The data is revealing. It is no surprise that Gray is by far Pitt's most valuable player in terms of plus/minus and on/off rating.

Gray is a plus-19 in the on/off rating, which is calculated per 40 minutes. In the plus/minus ratings, Gray is a plus-312, or an average of 12.5, for the season. The next-closest player is Antonio Graves at 241 (9.6). Gray posted a negative rating in a game only twice this season -- in losses to Louisville and Wisconsin.

Gray had a season-best plus-26 rating in Pitt's victory at West Virginia. That is interesting because Gray had been viewed as a liability on defense against the Mountaineers in seasons past because of his perimeter defense. That no longer seems to be the case. It also demonstrates how effective Gray was on offense against the Mountaineers, who play long stretches without a true center in the game.

According to the ratings, Pitt's least valuable player is sophomore forward Sam Young, which will disappoint the legions of Panthers fans who want to see Young get more playing time. Young has an on/off rating of minus-11 and only a marginally better plus/minus rating than fellow reserves Keith Benjamin and Tyrell Biggs. He has been a minus seven times this season, including a team-worst minus-15 against Louisville. Only Biggs and Ronald Ramon have been a minus in more games. It should be noted that Young had been a plus in most of the recent games before Louisville.

Power forward Levon Kendall scored the worst among the starters. Kendall's on/off rating was zero. But Kendall scored better than all the reserves in plus/minus and in the on/off rating.

Pitt coach Jamie Dixon does not need the data to tell him he has the made the right decisions about his starting lineup or his rotation, but he was happy to see that the data confirmed what he had thought.

"So, I'm starting the right guys," Dixon said, smiling yesterday after reviewing the numbers. "It's exactly what I would have predicted."

One note of caution about the numbers: The starters benefit greatly by getting to play with a player of Gray's caliber for longer periods than the reserves.

That's one way the numbers can be misleading, but Pomeroy said a 25-game sample is enough for a fair evaluation of a player's worth to the team. Dixon agreed that the data reflected a fair evaluation of his team over the course of a season.

Here's an example of how a one-game analysis can be misleading: Ronald Ramon had a great line in the boxscore in Pitt's 77-74 overtime loss to Marquette. He led Pitt with 21 points, was 5 for 9 from the field, 4 for 6 from 3-point range and 7 for 8 from the free-throw line. But Ramon was a minus-4 for the game. In the same game, small forward Mike Cook had an average game with 11 points (5 for 9 from the field, 0 for 3 from 3-point range), 5 rebounds, 2 assists and 4 turnovers. But had a team-best plus-14 rating.
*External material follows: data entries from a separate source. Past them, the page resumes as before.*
We ran r2SCAN on substitutional yttrium on the scandium site (Y_Sc) (site 3 of 5) in scandium copper oxide Sc5Cu5O13 [P1] (10% Y doping) and found that its unit-cell parameter a is 5.775 angstrom, its lattice parameter b is 5.960 angstrom, its lattice parameter c is 8.776 angstrom, its average distance from the impurity site to the 7 nearest atoms is 2.291 angstrom and its change in cell volume per atom is 1.589 %.

We ran r2SCAN on intermetallic SrIrZnSn [R3m] and found that its unit-cell parameter a is 4.433 angstrom, its lattice parameter c is 17.01 angstrom, its D_calc is 7.980 g/cm^3, its mean NN distance is 2.790 angstrom and its minimum interatomic distance is 2.577 angstrom.

When ZrIrCuAl [F-43m] is calculated with r2SCAN, the unit-cell parameter a is 6.287 angstrom, the D_calc is 9.994 g/cm^3, the mean NN distance is 2.723 angstrom and the avg. distance from Al to its 8 NNs is 2.723 angstrom.

When substitutional tungsten on the titanium site (W_Ti) in intermetallic ScTiIr [P31m] (1-in-9 replacement) is calculated with r2SCAN, the unit-cell parameter a is 6.521 angstrom, the lattice parameter c is 4.389 angstrom, the average distance from the impurity site to the 2 nearest atoms is 2.503 angstrom and the change in cell volume per atom is -0.152 %.

When substitutional tungsten on the aluminum site (W_Al) in delafossite AlCuO2 [R-3m] (1-in-13 replacement) is calculated with r2SCAN, the unit-cell parameter a is 2.879 angstrom, the lattice parameter c is 16.94 angstrom, the average distance from the impurity site to the 6 nearest atoms is 2.084 angstrom and the change in cell volume per atom is 2.397 %.

We ran r2SCAN on Al5As5InSb [Pm] and found that its unit-cell parameter a is 5.817 angstrom, its lattice parameter b is 4.119 angstrom and its lattice parameter c is 12.38 angstrom.

We ran r2SCAN on the scandium indium aluminum nitride Sc5In2AlN8 [C222] and found that its unit-cell parameter a is 6.364 angstrom, its lattice parameter b is 8.963 angstrom and its lattice parameter c is 6.370 angstrom.

When substitutional oxygen on the nitrogen site (O_N) (site 2 of 8) in indium gallium aluminum nitride In5Ga2AlN8 [P3m1] (1-in-24 replacement) is calculated with r2SCAN, the unit-cell parameter a is 3.396 angstrom, the lattice parameter c is 22.31 angstrom, the average distance from the impurity site to the 4 nearest atoms is 2.189 angstrom and the change in cell volume per atom is 0.488 %.

When substitutional silicon on the germanium site (Si_Ge) in Cu2GeK2S4 [P2/c] (1-in-4 replacement) is calculated with r2SCAN, the unit-cell parameter a is 7.050 angstrom, the lattice parameter b is 5.337 angstrom, the lattice parameter c is 11.04 angstrom, the average distance from the impurity site to the 4 nearest atoms is 2.143 angstrom and the change in cell volume per atom is -0.986 %.

We ran r2SCAN on substitutional niobium on the tantalum site (Nb_Ta) in hafnium titanium tantalum germanide HfTiTa2Ge2 [I4mm] (1-in-10 replacement) and found that its unit-cell parameter a is 3.826 angstrom, its lattice parameter c is 14.48 angstrom, its average distance from the impurity site to the 12 nearest atoms is 2.887 angstrom and its change in cell volume per atom is 0.003 %.

We ran r2SCAN on Cu substituting for Pd (site 3 of 3) in Fe6CoPd3Ni2 [P4mm] (8.33% Cu) and found that its unit-cell parameter a is 2.669 angstrom, its lattice parameter c is 21.02 angstrom, its average distance from the impurity site to the 12 nearest atoms is 2.653 angstrom and its change in cell volume per atom is -0.632 %.

We ran r2SCAN on Cd substituting for Ga (site 2 of 4) in Ga4Al4AsSb7 [Cm] (8.33% Cd) and found that its unit-cell parameter a is 14.30 angstrom, its lattice parameter b is 4.329 angstrom, its lattice parameter c is 14.96 angstrom, its average distance from the impurity site to the 4 nearest atoms is 2.748 angstrom and its change in cell volume per atom is 0.634 %.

DFT results

Formula & Symmetry & Method & Result \\
\hline
MgNiIrSn & #119 & DFT-r2SCAN & colour CIELAB (L*) 77; colour CIELAB (a*) 2; colour CIELAB (b*) 4; colour CIELAB (C*) 5 \\
Ca6MgAg5 & #10 & DFT-r2SCAN & elastic constant (C44) 12.4 GPa; elastic constant (C55) 10.5 GPa; elastic constant (C66) 13.7 GPa; elastic constant (C15) -0.3 GPa; elastic constant (C25) 0.7 GPa; elastic constant (C35) -0.1 GPa \\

Calculated properties

[r2SCAN+rVV10] TlNaTeCl₆ (space group P312): V/N = 31 Å³ per atom
[r2SCAN] AlMgCa (space group Cmcm): V/N = 24 Å³ per atom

Task: estimate the transition-state theory on ωB97M-V//PBE0-D3(BJ) result for the gas-phase reaction La(OEt)3 + H2O → La(OH)(OEt)2 + EtOH (remark: not checked against measurements; the saddle lies below the separated products; the reactants first form a complex; the barrier from the reactants' complex may be much higher).
Answer: log10 of the pseudo-first-order rate coefficient (s⁻¹) at 400 °C under 100 Pa of the co-reactant 6.8

Task: estimate the transition-state theory on ωB97M-V//PBE0-D3(BJ) result for the gas-phase reaction Si(OiPr)4 + HF → SiF(OiPr)3 + iPrOH (remark: not checked against measurements; the barrier from the reactants' complex may be much higher).
Answer: log10 of the pseudo-first-order rate coefficient (s⁻¹) at 200 °C under 100 Pa of the co-reactant -3.1, log10 of the pseudo-first-order rate coefficient (s⁻¹) at 300 °C under 100 Pa of the co-reactant -2.1 and log10 of the pseudo-first-order rate coefficient (s⁻¹) at 400 °C under 100 Pa of the co-reactant -1.4

Q: What does transition-state theory on ωB97M(2)//PBE0-D3(BJ) give for the gas-phase reaction TaH5 + HF → TaH4F + H2 (remark: not checked against measurements; the reactants first form a complex; the barrier from the reactants' complex may be much higher)?
A: The log10 of the pseudo-first-order rate coefficient (s⁻¹) at 300 °C under 100 Pa of the co-reactant is 6.7 and the log10 of the pseudo-first-order rate coefficient (s⁻¹) at 400 °C under 100 Pa of the co-reactant is 6.2.

Q: What does transition-state theory on PBE0-D3(BJ) give for the gas-phase reaction AsH2(tBu) + HF → AsH(tBu)F + H2 (remark: not checked against measurements; the barrier from the reactants' complex may be much higher)?
A: The log10 of the pseudo-first-order rate coefficient (s⁻¹) at 200 °C under 100 Pa of the co-reactant is -18.5, the log10 of the pseudo-first-order rate coefficient (s⁻¹) at 300 °C under 100 Pa of the co-reactant is -14.7 and the log10 of the pseudo-first-order rate coefficient (s⁻¹) at 400 °C under 100 Pa of the co-reactant is -12.1.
DFT results

We ran r²SCAN+rVV10 on RbWCl6 (R-3) and found that its maximum local magnetic moment is 0.58 μ_B, its spontaneous magnetization is 0.00 T and its ferromagnetic stabilization energy relative to the lowest competing magnetic order is -1 meV per magnetic atom.
When BiCrS3 (R3c) is calculated with r²SCAN+rVV10, the maximum local magnetic moment is 2.76 μ_B, the spontaneous magnetization is 0.34 T and the ferromagnetic stabilization energy relative to the lowest competing magnetic order is 11 meV per magnetic atom.
We ran r²SCAN on YSc3Cu2 (P4/mmm) and found that its maximum local magnetic moment is 0.15 μ_B, its spontaneous magnetization is 0.05 T and its magnitude of the spin polarisation P at the Fermi energy is 9 %.
When KMnTe2 (I-4m2) is calculated with r²SCAN+rVV10, the maximum local magnetic moment is 4.12 μ_B, the spontaneous magnetization is 0.36 T, the magnitude of the spin polarisation P at the Fermi energy is 100 % and the ferromagnetic stabilization energy relative to the lowest competing magnetic order is 29 meV per magnetic atom.
When LiCrSe2 (P-3m1) is calculated with r²SCAN (remark: the magnetic order is undecided), the maximum local magnetic moment is 2.94 μ_B, the spontaneous magnetization is 0.47 T and the ferromagnetic stabilization energy relative to the lowest competing magnetic order is 0.0 meV per magnetic atom.
We ran r²SCAN on KEuS2 (R-3m) (remark: the magnetic order is undecided) and found that its maximum local magnetic moment is 6.32 μ_B, its spontaneous magnetization is 0.64 T, its magnitude of the spin polarisation P at the Fermi energy is 100 % and its ferromagnetic stabilization energy relative to the lowest competing magnetic order is 0.0 meV per magnetic atom.
We ran r²SCAN+rVV10 on MnCl3 (P31) and found that its maximum local magnetic moment is 3.62 μ_B, its spontaneous magnetization is 0.53 T and its ferromagnetic stabilization energy relative to the lowest competing magnetic order is 34 meV per magnetic atom.
We ran r²SCAN on Ti3AuO (Pm-3m) and found that its maximum local magnetic moment is 0.40 μ_B and its magnitude of the spin polarisation P at the Fermi energy is 57 %.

Simulation summary

## Bi3SbTe6 (space group P21/m)
r²SCAN+D4 results
density ρ: 6.99 g/cc
energy relative to competing phases: 40 meV per atom

## Tl2Te5O13 (space group P-1)
the study of doping limits (r²SCAN+rVV10, against HSE06's band edges) results
E_CBM − E_pin for n-type doping: 0.81 eV
p-type Fermi-level pinning energy above the valence-band maximum: 1.67 eV

## Ta3MoCo2 (space group Fmm2)
r2SCAN meta-GGA results
elastic shear modulus: 94 GPa
modulus of elasticity in tension: 250 GPa

## AlB2-type HfB2 (space group P6/mmm)
r2SCAN meta-GGA results
weighted surface energy of the Wulff shape: 3.18 J m⁻²
Wulff shape flatness: 1.016
particle elongation (Gibbs–Wulff construction): 1
equilibrium crystal shape (ECS) sphericity Ψ: 0.94
formation energy ΔEf for a 5 nm crystallite: -0.819 eV per atom

## MgPt2Ge (space group Cmcm)
r2SCAN meta-GGA results
elastic shear modulus: 47 GPa
modulus of elasticity in tension: 126 GPa

## Cs2FeO4 (space group Pnma)
r2SCAN meta-GGA results
elastic shear modulus: 12 GPa
modulus of elasticity in tension: 32 GPa

## MgPd6Sn (space group P4/mmm)
r²SCAN+rVV10 results
K0: 163 GPa

## LiVP2Se6 (space group C2)
r²SCAN+rVV10 results
remark: the magnetic order is undecided
maximum atomic magnetic moment μ_max: 1.80 μB
saturation magnetization: 0.10 T
energy of the lowest non-ferromagnetic order relative to the ferromagnetic state: 0.0 meV per magnetic atom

{"formula": "C6H2N14O4", "sg": "P21/c", "xc": "r2SCAN+rVV10 shifted to the HSE06 gap", "absorption threshold for vertical transitions at α = 1 μm⁻¹ [eV]": 3.50, "calculated offset of the absorption onset above the band gap [eV]": 0.13, "absorption threshold for vertical transitions at α = 10 μm⁻¹ [eV]": 3.57, "optical absorption coefficient for vertical transitions at a wavelength of 589 nm [per μm]": 0.00, "ideal solar cell efficiency for a 0.5 μm thick absorber with direct absorption only [%]": 1.2}
{"formula": "monoclinic La6Bi3SbTe2", "sg": "No. 12", "xc": "r2SCAN+rVV10", "average Bader volume per La atom [Å^3]": 24.9, "average Bader volume per Bi atom [Å^3]": 46.4, "average Bader volume per Sb atom [Å^3]": 45.4, "average Bader volume per Te atom [Å^3]": 44.3}
{"formula": "orthorhombic Pt5Cu2Ga intermetallic", "sg": "No. 55", "xc": "r²SCAN", "Vzz at the Cu nucleus [×10²¹ V/m²]": 1.08, "Cu-site field-gradient asymmetry parameter": 0.59, "absolute value of the nuclear quadrupole coupling constant of copper [MHz]": 5.75, "highest nuclear quadrupole resonance frequency of copper [MHz]": 3.04, "Vzz at the Ga nucleus [×10²¹ V/m²]": 4.51, "Ga-site field-gradient asymmetry parameter": 0.75}
{"formula": "monoclinic potassium strontium tantalum sulfide KSrTaS4", "sg": "No. 11", "xc": "r2SCAN+SOC", "electronic band gap at the r2SCAN+SOC level [eV]": 2.78}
First-principles data

BiTeI (P3m1) / HSE06+D3 / net magnetic moment 0.00 μB per atom
MoO2Br2 (Cc) / r²SCAN+rVV10 / net magnetic moment 0.00 μB per atom
Rb2NiPdF6 (R3m) / r²SCAN+U / net magnetic moment 0.20 μB per atom
Cr2RhS4 (Fd-3m) / r²SCAN / net magnetic moment 0.49 μB per atom
BaAgSn (P63/mmc) / r²SCAN / net magnetic moment 0.00 μB per atom
Y2CoGa8 (P4/mmm) / r²SCAN / net magnetic moment 0.00 μB per atom
Cu4TiSe4 (P-43m) / GGA-PBE / net magnetic moment 0.00 μB per atom
LiFe5O8 (R3m) / HSE / net magnetic moment 0.71 μB per atom [experimental value: Li0.5Fe2.5O4 (alloy, P4332): saturation moment per atom = 0.371 μB]
VBO4 (I-4) / GGA-PBEsol / net magnetic moment 0.00 μB per atom
Li2BaAs2 (I4/mmm) / HSEsol / net magnetic moment 0.00 μB per atom
LiClO4 (Pnma) / HSE / net magnetic moment 0.00 μB per atom
Nd2(O2)3 (P6/m) / r²SCAN (remark: 4f moments left out) / net magnetic moment 0.00 μB per atom
K3O(NO2) (I4cm) / r²SCAN / net magnetic moment 0.00 μB per atom
Mg3ZnS4 (Cmmm) / r²SCANh / net magnetic moment 0.00 μB per atom
Ag2TcCl6 (P-31m) / r²SCAN+rVV10 / net magnetic moment 0.00 μB per atom
PbBr2 (P-62m) / HSEsol / net magnetic moment 0.00 μB per atom
AlCr2Ta3O12 (I41md) / r²SCAN+U / net magnetic moment 0.00 μB per atom
Yb2LuCuSe4 (Cmc21) / r²SCAN+rVV10 / net magnetic moment 0.00 μB per atom
LiCuMoO4 (I-4) / r²SCAN / net magnetic moment 0.00 μB per atom
CsNbMo2S6 (Pmm2) / r²SCAN+rVV10 / net magnetic moment 0.00 μB per atom
CaIr4B4 (P42/n) / GGA-PBE / net magnetic moment 0.00 μB per atom
MgIrO4 (I41md) / r²SCAN / net magnetic moment 0.00 μB per atom
Ca2Fe2O5 (Pmc21) / r²SCAN / net magnetic moment 0.00 μB per atom
K2NiF4-type Rb2MgF4 (I4/mmm) / r²SCAN / net magnetic moment 0.00 μB per atom
ScNiSn (P-62m) / r²SCAN / net magnetic moment 0.00 μB per atom
chalcopyrite AgAlTe2 / r²SCAN / net magnetic moment 0.00 μB per atom
CsPF6 (Fm-3m) / r²SCAN+rVV10 / net magnetic moment 0.00 μB per atom
Cu6I5Br (P3m1) / r²SCAN+D3 / net magnetic moment 0.00 μB per atom
CsRbSc2Cl6 (P63/mmc) / r²SCAN+rVV10 / net magnetic moment 0.00 μB per atom
NbTl7Se2 (P-6m2) / r²SCAN / net magnetic moment 0.00 μB per atom
BiCrCl6 (R3) / r²SCAN+rVV10 / net magnetic moment 0.00 μB per atom
Fe3GeN4 (Pmn21) / r²SCAN / net magnetic moment 0.00 μB per atom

1. Mg4BiSe2Cl (I4/mmm): r2SCAN meta-GGA mean atomic volume 22.4 Å³ per atom
2. HfZrRuCo (F-43m): optB88-vdW mean atomic volume 16.6 Å³ per atom
3. Sr2MnO3 (C2/c): r2SCAN meta-GGA (remark: not the ground state) mean atomic volume 15.6 Å³ per atom
4. ordered Cd0.6Hg0.4S (Imm2, no. 44): DFT-LDA mean atomic volume 24.4 Å³ per atom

Computed values

[linear response in PBEsol] Ti2InC (P63/mmc): electron-phonon coupling λ = 0.13
[r2SCAN+rVV10] monoclinic iridium ditelluride (IrTe₂) (C2/m, #12): density = 10.37 g/cm³, energy above competing phases = -59 meV/atom, cohesive energy = 4.54 eV/atom, states at Fermi level = 0.17 per eV per atom [experiment: IrTe2 (P-3m1): density 10.3 g/cm³ (X-ray density)]
[PBEsol] tetragonal Th₂Sb₃Se (P4mm, #99): resistivity at 300 K of a square wire 8 nm wide = 32.0 μΩ cm
[r2SCAN] cubic PdHg₂ (Fm3̄m, #225): formation energy = -0.07 eV/atom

Hg2Cd2SeTe3 (space group Fmm2, No. 42)
functional: HSE06
formation enthalpy: -0.45 eV atom⁻¹

Ir3Ta4 (space group P6/mmm, No. 191)
functional: MACE-MPA-0 (machine-learned potential)
formation enthalpy: -0.43 eV atom⁻¹

GaIn7As4P4 (space group Pm, No. 6)
functional: r²SCAN
formation enthalpy: -0.38 eV atom⁻¹

Ge2H8NO2P (space group P21/c, No. 14)
functional: r2SCAN+D3(BJ)
formation enthalpy: -0.45 eV atom⁻¹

The most underrated player on the team seems to be Graves. He had been a plus player in every Big East game until Louisville and also had the second-best on/off rating behind Gray (plus-5). That would suggest Graves is the second-most important player on the team. A race for third would be between Cook and point guard Levance Fields. Cook has a better on/off rating, but Fields has a better plus-minus rating.

Dixon and his staff have examined plus/minus ratings in the past and have found it a useful evaluation tool. Dixon swears by another ratings system, however, when determining a player's worth on his team.

Dixon has his players play mini-games throughout practices. The games have winners and losers. The teams are switched constantly, but an assistant coach keeps track of each player's won-loss record over the course of a practice and the season. Dixon said those results reveal the same information as plus-minus ratings.

"It's very much the same idea," he said. "We're keeping track of everything they do just like with the numbers."